> What the task requires:
Decide whether each statement below agrees with the text on the voyage of the 'Akademik Cherskiy' and Nord Stream 2. For each one, reply yes or no and quote the deciding words of the text.
1. The 'Akademik Cherskiy' reached the waters off Kaliningrad following a voyage of 12 weeks.
2. Nord Stream 2 is meant to carry gas from Russia to Europe by way of the Black Sea.
3. Allseas was leading the subsea pipe laying for Nord Stream 2 before the U.S. sanctions announcement.

> Text shown:
═══

A tale of a testing long voyage and a long naval deployment related to Nord Stream 2
The 150-meter-long 'Akademik Cherskiy' arrived off Kaliningrad on 2 May 2020 after a 12-week voyage, largely unnoticed by the media . Why do I say this? It seems to be in total contrast to how events unfolded back in December 2019. Back then the 'Akademik Cherskiy' was mentioned in the press but the quiet arrival is at odds with the flurry of articles on U.S. moves to impose a set of sectorial sanctions aimed at pipe laying vessels involved in the construction of the Nord Stream 2 project, back in December 2019.
The signing of the National Defense Authorization Act (NDAA) by President Donald Trump triggered further turmoil for Gazprom's multibillion key project. Nord Stream 2, with a potential annual capacity of 55 billion cubic meters. It is the latest export gas pipeline project from Russia to Europe via the Baltic Sea and it will complement the existing Nord Stream gas pipeline infrastructure.
Russia had brought in foreign contractors both for the Nord Stream 2 project and previously the Turkish Stream. Swiss-Dutch based Allseas was spearheading the Nord Stream 2 subsea pipe laying project, with the mega vessel 'Pioneering Spirit', until the U.S. sanctions announcement was made in December 2019. With this threat looming, all work was stopped and ships pulled out from the project at a critical and late phase of the project. Russian Energy Minister Alexander Novak had hopes for exports to start end of 2020.

═══

> Data extract:

First-principles data

r2SCAN run on Al adatom on Al/Sc-terminated C15 Al2Sc(110), ideal bulk truncation, energetically most favorable termination (remark: not checked against measurements; uses lower magnetic states in which it wasn't relaxed; this ideal face wouldn't be stable in equilibrium) finished: harmonic TST attempt frequency for the [-110] hop = 20 THz, absolute value of the imaginary vibrational frequency at the transition state, along [-110] = 2.1 THz
r2SCAN run on Cu surface vacancy on C2/m CuAl(20-1) with Al/Cu termination, ideal cut, cell with β = 125° (remark: not checked against measurements; a lower path may exist; a lower form of the defect may exist; another, rearranged cut of this plane is lower; this ideal face wouldn't be stable in equilibrium) finished: harmonic TST attempt frequency for the [0-10] hop = 30 THz, absolute value of the imaginary vibrational frequency at the transition state, along [0-10] = 1.7 THz
r2SCAN run on surface V_Si on HfSi(001) (FeB prototype, Hf/Si termination), ideal bulk truncation, energetically most favorable termination (remark: not checked against measurements; uses lower magnetic states in which it wasn't relaxed; this ideal face wouldn't be stable in equilibrium) finished: harmonic TST attempt frequency for the [010] hop = 100 THz, absolute value of the imaginary vibrational frequency at the transition state, along [010] = 3.6 THz
r2SCAN run on Si adatom on the Ca/Si-terminated (001) surface of CrB-type CaSi, ideal bulk-truncated surface (remark: not checked against measurements; a lower path may exist; uses lower magnetic states in which it wasn't relaxed; this ideal face wouldn't be stable in equilibrium) finished: ν0 across [100] from the Vineyard formula = 23 THz, magnitude of the imaginary mode frequency at the saddle point for the hop across [100] = 3.3 THz
r2SCAN run on Si vacancy on the Si-terminated (111) surface of CsCl-type RuSi, ideal bulk truncation, energetically most favorable termination (remark: not checked against measurements; this ideal face wouldn't be stable in equilibrium) finished: HTST prefactor = 210 THz, absolute value of the transition-state imaginary frequency = 2.8 THz
r2SCAN run on Cu vacancy on Al-terminated D513 Cu2Al3(0001), ideal bulk-truncated surface (remark: not checked against measurements; its lowest form is Al vacancy plus Al on Cu's site; a lower path may exist; another, rearranged cut of this plane is lower; this ideal face wouldn't be stable in equilibrium) finished: HTST prefactor = 500 THz, absolute value of the transition-state imaginary frequency = 2.6 THz
r2SCAN run on the Si vacancy on Ni/Si-terminated δ-Ni2Si(001), ideal cut, lowest-energy termination (remark: not checked against measurements; its lowest form is Si vacancy plus Ni vacancy plus Ni adatom; a lower form of the defect may exist; may not be converged with the cell's size; this ideal face wouldn't be stable in equilibrium) finished: harmonic TST attempt frequency for the [010] hop = 120 THz, absolute value of the imaginary vibrational frequency at the transition state, along [010] = 2.0 THz
r2SCAN run on Si adatom on Ni/Si-terminated fluorite NiSi2(110), ideal bulk-truncated surface (remark: not checked against measurements; this ideal face wouldn't be stable in equilibrium) finished: ν0 across [-110] from the Vineyard formula = 8.3 THz, magnitude of the imaginary mode frequency at the saddle point for the hop across [-110] = 3.5 THz
r2SCAN run on Mo vacancy on Mo/Si-terminated A15 Mo3Si(211), ideal bulk truncation, energetically most favorable termination (remark: not checked against measurements; a lower path may exist; this ideal face wouldn't be stable in equilibrium) finished: harmonic TST attempt frequency for the [01-1] hop = 13 THz, absolute value of the imaginary vibrational frequency at the transition state, along [01-1] = 2.6 THz
r2SCAN run on Rh adatom on RhSi(001) (MnP-type, Si-terminated), ideal bulk truncation, energetically most favorable termination (remark: not checked against measurements; its lowest form is Si vacancy plus Si adatom plus Rh adatom; a lower path may exist; may depend on the cell's size; this ideal face wouldn't be stable in equilibrium) finished: ν0 across [010] from the Vineyard formula = 62 THz, magnitude of the imaginary mode frequency at the saddle point for the hop across [010] = 1.8 THz
r2SCAN run on V_Si at the Y-terminated (010) surface of CrB-type YSi, ideal bulk truncation, energetically most favorable termination (remark: not checked against measurements; uses lower magnetic states in which it wasn't relaxed; this ideal face wouldn't be stable in equilibrium) finished: ν0 across [001] from the Vineyard formula = 33 THz, magnitude of the imaginary mode frequency at the saddle point for the hop across [001] = 2.6 THz
r2SCAN run on the Si vacancy on Si/Zr-terminated CrB-type ZrSi(001), ideal cut (remark: not checked against measurements; may depend on the cell's size; uses lower magnetic states in which it wasn't relaxed; this ideal face wouldn't be stable in equilibrium) finished: ν0 across [100] from the Vineyard formula = 120 THz, magnitude of the imaginary mode frequency at the saddle point for the hop across [100] = 3.4 THz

═══

> Output below:
1. Yes: "arrived off Kaliningrad on 2 May 2020 after a 12-week voyage"
2. No: "the latest export gas pipeline project from Russia to Europe via the Baltic Sea"
3. Yes: "Swiss-Dutch based Allseas was spearheading the Nord Stream 2 subsea pipe laying project, with the mega vessel 'Pioneering Spirit', until the U.S. sanctions announcement was made in December 2019"